One of the more fascinating aspects of listening to music in general has always been in wondering exactly what sort of thoughts and inspirations transpired as composers scribble down notes and, in doing so, conjure wondrous (or boring) melodies for us to savor and enjoy. These sorts of musings can usually be found in an album’s liner notes; the problem when looking through anime soundtracks (for me anyway) is the inability to read Japanese.
Well, OK, not really. Much of the thanks for this goes to ottocycle who did the heavy lifting translating Hiroyuki Sawano’s thoughts when he composed Guilty Crown’s soundtrack. So without further ado, here’s Sawano on Guilty Crown after the jump!
Amongst all the music works I have been involved in so far, this production is the one which features the most vocal tracks. I have considered creating a work of this nature from time to time in the past as well. One reason I’d say that I got the offer was that the director happened to like the material from my original album “musica”, which happened to have quite a few vocal tracks featured…(haha) Back then I also remember the producer of the anime giving me free rein to do what I like with this, so voila! What a convenient explanation!
As you can probably tell, some parts of the above were more in jest than anything else.

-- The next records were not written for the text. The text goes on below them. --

| Crystal | Space group | Case | Method | Remark | IP [eV] |
|---|---|---|---|---|---|
| AgCrP₂S₆ | P2/c | sheet, thickness 1 layer | DFT-LDA | not the ground state | 6.0 |
| AlSiO₃(101̄0) slab | P3̄1m | film thickness 16.4 Å | r2SCAN meta-GGA | - | 6.1 |
| Ba₂SH₂(101̄1) slab | P3̄m1 | film thickness 10.2 Å | DFT-LDA | - | 3.4 |
| MgZrN₂(101) slab | I4₁/amd | film thickness 12.0 Å | TM | - | 4.3 |
| SnGeSeTe(112̄0) slab | R3m | film thickness 6.3 Å | HSEsol | - | 5.1 |
| Si2GeSn | P2/m | (100) surface, 6.7 Å film, hydrogen-capped | r²SCAN+rVV10 | - | 4.4 |
| ZrSnS₄ | C2/c | sheet, 2 layers thick | TM | - | 6.8 |
| α-Mg₂C₃(001) slab | - | film thickness 9.3 Å | DFT-LDA | - | 3.9 |
| La2GeI2 | - | Br substituting for I in a sheet, 1 in 14 | DFT-LDA | doubtful: the result may have an error that comes from the set-up or the analysis | 5.1 |
| WMoSeTe₃ | - | sheet | DFT (PBEsol) | doubtful | 5.0 |
| KCuSe(112̄0) slab | P6₃/mmc | film thickness 8.2 Å | r2SCAN meta-GGA | - | 3.9 |
| Mo2SSe2Te | Cm | sheet, 3 layers | rVV10 | doubtful | 4.5 |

Simulation summary

Pd2MnSn in Fm-3m by LAK -> net magnetic moment 1.10 μB per atom [measured: saturation moment per atom 1.058 μB (saturation magnetisation)]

* InGaZnO4 in the amorphous phase, In atom (with a share of the trapped electrons; neighbours O at 2.11, 2.11, 2.13 and 2.28 Å; nearest metal In at 3.11 Å; 2.1 Å from the defect) at an O vacancy (charge 0; the missing O was bonded to 2 In, 1 Ga and 1 Zn; nearest metals In at 1.9 Å, Zn at 2.0 Å, Ga at 2.0 Å, In at 2.1 Å and Zn at 3.3 Å): r2SCAN (remark: not checked against measurements; a learned potential made the glass; with the core hole its sign may differ) In 1s BE shift (initial state only) vs. mean In BE of the defect-free film 0.38 eV, In 1s binding energy shift in the initial-state approximation, relative to the same atom without the defect 0.03 eV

Moving on, as this was a production whose concept and content translates into many different possible musical approaches which could be experimented with, I decided on converting thematic tunes into what I feel matches the sound of “song”, as one of my foci in this particular work.
As a result, I can say that, this soundtrack feels like one which I have expressed the most naturally, and the feeling might’ve been similar to that when I was making my original album.
I’ve also had the opportunity to make rearrangements of vocal tracks found on this album which can be found in the limited edition home video bundles. The production team had generously afforded the musicians and me to revisit the tunes again, and it felt so happy, yet extravagant to have been able to do so.
While the OST CD versions of the respective (rearranged) songs were recorded before their alternate versions, it is up to the listener to decide which one is the main version, since both turned out convincingly satisfying. With all said and done, these are my thoughts right after working on either version, so hopefully you would not place either one on a pedestal before comparing them both (haha).
By: Sawano Hiroyuki (originally in Japanese, in the Guilty Crown OST CD sleeve)
Brief thoughts: I haven’t listened to Guilty Crown’s OST all that closely, but I can say that the number of vocal tracks on this album was a surprise, but not unwelcome as most of the artists’ performances were solid and I look forward to hearing the arrangements of those tracks should copies of those ever come forth. The BGM is also enjoyable for those who’ve found themselves enthralled by Sawano’s previous scores; he doesn’t stray too far from the bombastic blend of orchestra and electronica that has become his signature for quite some time. All in all, the stellar work that comes forth from Guilty Crown’s soundtrack should be a treat (one that doesn’t deserve an anime as flawed as Guilty Crown) and if nothing else, effectively cements his status as the Japanese Hans Zimmer (AKA the guy who scored the music to the movies Inception and Gladiator, to name a few).